It is a linked list. Cost of addition/deletion is constant.

As for list traversal cost, the cost will be the same O(n) as now since
we append to the end of the queue and look at the next and keep doing it
until a priority message is found and processed. Even with locks, this
will stay at O(n).

e.g. Say the list contains 4 non-priority messages (N) and 1 priority
message (P) for n=5. If at the start, the queue is [N, N, N, N, P], with the
current code the list changes as:

[N, N, N, P, N]
[N, N, N, P, N]
[N, N, P, N, N]
[N, P, N, N, N]
[P, N, N, N, N]
<process p and remove it from queue>
[N, N, N, N]

For cost O(n)

With the new code, it'd be:
[N, N, N, N, P] -> <check each item till P is hit -- cost = n = 5>
<bring p to front, cost = constant>
[P, N, N, N, N]
<remove p, cost = constant>
[N, N, N, N]

The cost is still  O(n)

Additionally, such a case where processors are full would be encountered
rarely since a vast majority of pages have a single applet which
wouldn't max out the thread pool.

Cheers,
Deepak

> > 
> > Deepak
> >  
> > > This does no solve the problem of the applets 'hanging around in a
> > > separate window' until destroy is processed, 
> When we set the handle using reframe at the bottom of the handle block, that's where the applet shows up in a separate window. If we do not reframe given that a destroy message is sent, we can avoid the window showing up at all. (I am still looking into doing this)
> 
> > > but I don't imagine
> > too
> > > many regular users see that case.

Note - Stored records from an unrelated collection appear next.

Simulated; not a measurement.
{"formula": "K3B6O10Br", "space_group": "R3m", "property": "relaxed structure and ground state", "method": {"name": "vdW-DF2", "program": "VASP 6.6.1", "in_general": "The crystal is relaxed with density functional theory in VASP, a plane-wave PAW code, using vdW-DF2, a nonlocal van der Waals functional, with spin. DFT starts from a learned potential's guess (PET-MAD or PET-OMat) where that lies near the starting structure, and from the starting structure too where the guess goes far. A few collinear magnetic orders are tried wherever a moment survives, and the relaxation keeps the starting symmetry unless such an order lowers it. All this is at 0 K, for perfectly ordered crystals, without zero-point energy, spin–orbit coupling or a Hubbard U. VASP gives the energies, forces and stresses, and our own optimiser moves the atoms and the cell, with the stress corrected for the finite cutoff."}, "structure": {"cell": {"a": 10.264, "c": 8.98}, "sites": [["K", "9b", 0.1533, 0.8467, 0], ["B", "9b", 0.1496, 0.8504, 0.5546], ["B", "9b", 0.2458, 0.7542, 0.3373], ["O", "3a", 0, 0, 0.6654], ["O", "9b", 0.2214, 0.7786, 0.4935], ["O", "18c", 0.1005, 0.4334, 0.2578], ["Br", "3a", 0, 0, 0.2164]], "relaxed_in": "vdW-DF2", "starting_structure": "a measured one from the Crystallography Open Database", "before_relaxation": {"space_group": "R3m", "cell": {"a": 10.125, "c": 8.869}, "sites": [["K", "9b", 0.1531, 0.8469, 0], ["B", "9b", 0.1499, 0.8501, 0.5553], ["B", "9b", 0.2463, 0.7537, 0.3378], ["O", "3a", 0, 0, 0.6652], ["O", "9b", 0.2218, 0.7782, 0.4939], ["O", "18c", 0.1006, 0.4331, 0.2584], ["Br", "3a", 0, 0, 0.2214]]}}, "values": {"volume_Å3_per_atom": 13.65, "density_g_per_cm3": 2.57, "formation_energy_eV_per_atom": -2.552, "band_gap_eV": 4.83, "least_direct_gap_eV": 4.83, "magnetic_order": "none"}, "measured": ["Measured at an unlisted temperature: a = 10.125 Å and c = 8.869 Å (Xia et al., Journal of Applied Crystallography, 2016; COD 2300613). The relaxed volume is 4.0% larger. In the measured cell, the relaxed fractional coordinates put every atom within 0.04 Å of its measured place."], "notes_on_the_results": {"notes": ["Relaxed K₃B₆O₁₀Br: space group R3m, 20 atoms in the primitive cell, 13.65 Å³ per atom, 2.57 g/cm³", "Neighbours: K has 6 O (2 at 2.83, 2 at 2.84 and 2 at 2.90 Å) and 2 Br at 3.35 and 3.37 Å. B1 has 3 O (2 at 1.38 and 1 at 1.39 Å). B2 has 4 O (1 at 1.47, 2 at 1.48 and 1 at 1.56 Å). O1 has 3 B at 1.56 Å. O2 and O3 have 2 B at 1.38 to 1.48 Å (125 to 130° apart) and 2 K at 2.83 to 2.90 Å. Br has 6 K (3 at 3.35 and 3 at 3.37 Å). The shortest K–B distance is 3.19 Å.", "Formation energy: −2.552 eV per atom, from bcc K (space group Im-3m), α-rhombohedral B (space group R-3m), O₂ molecules and solid Br₂ (space group Cmce).", "Magnetism: no moments survive from a start with parallel spins.", "Band gap (vdW-DF2): 4.83 eV, direct, at Γ."]}, "run_times": {"this_calculation": ["VASP, vdW-DF2 single point, 2 runs (20 atoms): 49 s (100 k-points) and 2.1 min (3×3×3 k-mesh, spin-polarised, light settings) on 32 vCPUs (AMD EPYC).", "The learned potential PET-OMat, finite-difference Hessian to precondition DFT's relaxation (20 atoms): 13 s on 4 vCPUs (AMD EPYC).", "VASP, vdW-DF2 relaxation (20 atoms, 3×3×3 k-mesh, 5 steps): 1.8 min on 32 vCPUs (AMD EPYC).", "VASP, vdW-DF2 single point with band energies (20 atoms, 54 k-points, bands at 42 k-points): 67 s on 32 vCPUs (AMD EPYC).", "Together these used 3.1 vCPU-hours."]}}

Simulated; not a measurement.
{"formula": "CsGaGeO4", "space_group": "P6_3", "property": "electric field gradients and quadrupole couplings", "method": {"name": "r²SCAN", "program": "dft", "known_error": "In our tests on 74 crystals, 83 quadrupole couplings of various elements lay typically 10% from the measured ones, and within 25% four times in five, though small ones can be far off."}, "notes": ["The gradients are for atoms at rest. Vzz is the tensor's principal value of largest size. A coupling is the size of eQVzz/h, for the isotope's tabulated quadrupole moment Q (Stone, IAEA, INDC(NDS)-0833, 2021). A site's number counts its element's sites in the structure's order.", "The remaining notes are on the crystal's structure and ground state.", "The gap in r²SCAN is typically 20 to 30% too narrow, by our tests."], "structure": {"cell": {"a": 5.508, "c": 9.316}, "sites": [["Cs", "2a", 0, 0, 0], ["Ga", "2b", "1/3", "2/3", 0.1901], ["Ge", "2b", "1/3", "2/3", 0.8064], ["O", "2b", "1/3", "2/3", 0.9934], ["O", "6c", 0.01, 0.6168, 0.7478]], "relaxed_in": "r²SCAN", "starting_structure": "a calculated one, made by putting other elements into a structure from the Materials Project or the Crystallography Open Database and relaxing it with the learned potential PET-OMat"}, "values": {"sites": {"Cs": {"Vzz_1e21_V_per_m2": -3.76, "asymmetry": 0.0, "isotope": "133Cs", "quadrupole_coupling_size_MHz": 0.312, "highest_NQR_line_MHz": 0.067}, "Ga": {"Vzz_1e21_V_per_m2": 1.63, "asymmetry": 0.0, "Vzz_axis": "along c (towards a neighbouring O)", "isotope": "69Ga", "quadrupole_coupling_size_MHz": 6.74, "highest_NQR_line_MHz": 3.37}, "Ge": {"Vzz_1e21_V_per_m2": 0.88, "asymmetry": 0.0, "isotope": "73Ge", "quadrupole_coupling_size_MHz": 4.17, "highest_NQR_line_MHz": 0.695}, "O1": {"Vzz_1e21_V_per_m2": 13.1, "asymmetry": 0.0, "isotope": "17O", "quadrupole_coupling_size_MHz": 8.14, "highest_NQR_line_MHz": 2.44}, "O2": {"Vzz_1e21_V_per_m2": 11.5, "asymmetry": 0.35, "isotope": "17O", "quadrupole_coupling_size_MHz": 7.15, "highest_NQR_line_MHz": 2.09}}}, "ground_state": {"method": "r²SCAN", "program": "dft", "energy_above_hull_meV_per_atom": 16, "magnetic_order": "none"}, "notes_on_the_results": {"notes": ["By Löwdin's projections, Ga's p orbital along the axis of Vzz holds 0.42 electrons, and the two across it 0.42 each on average. These counts move charge from anions to cations, so they compare only between sites with like neighbours, and to about 0.03 electron. In our tests an imbalance of under 0.2 electron followed the gradient poorly."]}, "run_times": {"this_property": ["r²SCAN single point with electric field gradients (14 atoms, 196 k-points): 24 s on 4 vCPUs (Intel Xeon).", "r²SCAN single point (14 atoms, 196 k-points): 52 s on 4 vCPUs (Intel Xeon).", "Together these used 5.1 vCPU-minutes."]}}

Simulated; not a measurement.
{"formula": "CoSbS3", "space_group": "Pnma", "property": "band gap under pressure", "method": {"name": "r²SCAN, from cells of slightly less and more volume with the shape and atoms relaxed, at 0 K", "program": "dft", "known_error": "In our tests of r²SCAN on nine mostly stiff crystals without moments, the gap's dE/d ln V was on average 1.0 eV from the measured one and its dE/dP 7 meV per GPa, though a soft crystal's error per GPa can be many times that."}, "notes": ["The slopes leave out spin–orbit coupling, which can change them."], "caution": "The crystal's structure or ground state is in some doubt; see the notes after the results.", "values": {"gap_slope_with_pressure_meV_per_GPa": -54.2, "gap_slope_with_log_volume_eV": 2.46, "least_direct_gap_slope_with_log_volume_eV": 2.26, "hydrostatic_bulk_modulus_GPa": 45.5}, "structure": {"cell": {"a": 8.502, "b": 3.537, "c": 12.551}, "sites": [["Co", "4c", 0.1565, 0.25, 0.0463], ["Sb", "4c", 0.0191, 0.25, 0.6653], ["S", "4c", 0.1831, 0.25, 0.4925], ["S", "4c", 0.2813, 0.25, 0.2067], ["S", "4c", 0.4991, 0.25, 0.5969]], "relaxed_in": "r²SCAN", "starting_structure": "a calculated one from the Alexandria database"}, "ground_state": {"method": "r²SCAN", "program": "dft", "energy_above_hull_meV_per_atom": 36, "band_gap_eV": 0.47, "band_gap_with_spin_orbit_eV": 0.46, "magnetic_order": "none"}, "notes_on_the_results": {"notes": ["With 2% less and more volume (steps of 0.02 in ln V), and the shape and atoms relaxed, the pressure changes by +1.00 and −0.82 GPa, which is a bulk modulus of 45.5 GPa. Each 1% of volume changes a by 0.45%, b by 0.10% and c by 0.44%.", "The r²SCAN gap changes by −50 meV when squeezed and by +48 meV when stretched, so dE/d ln V is 2.46 eV and dE/dP is −54.2 meV per GPa.", "The least direct gap changes by −48 meV when squeezed and by +43 meV when stretched, so its dE/d ln V is 2.26 eV and its dE/dP is −49.8 meV per GPa.", "The remaining notes are on the crystal's structure and ground state.", "In r²SCAN, a gap as narrow as this crystal's is often half the real one, or less."]}, "run_times": {"this_property": ["r²SCAN relaxation in a fixed cell, 8 runs (20 atoms, 165 k-points): from 12 s (1 step) to 31 s (5 steps) on 16 vCPUs (AMD EPYC), summing to 3.0 min.", "r²SCAN single point with band energies, 3 runs (20 atoms, 60 k-points, bands at 28 k-points): 7 to 12 s each on 16 vCPUs (AMD EPYC), summing to 30 s.", "Together these used 57 vCPU-minutes."]}}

And even if they do, the applet
> > is
> > > always guaranteed to be destroyed eventually, ensuring a consistent
> > > state.
> Yes they will be eventually destroyed, but during that time do we we really want to have it using up their resources?
> 
> > > 
> > > Cheers,
> > > Deepak
> > > 
> > > > > 
> > > > > Sorry to be nitpicking.. I am trying to get rid of locks from
> > the code
> > > > > as much
> > > > > as possible by re-designing message sequencing... if a lock is
> > to be
> > > > > added, I
> > > > > want to make sure there is no other solution first :)
> > > > > 
> > > > > Cheers,
> > > > > Deepak
> > > > > 
> > > > > > Cheers,
> > > > > >   Andrew
> > > > >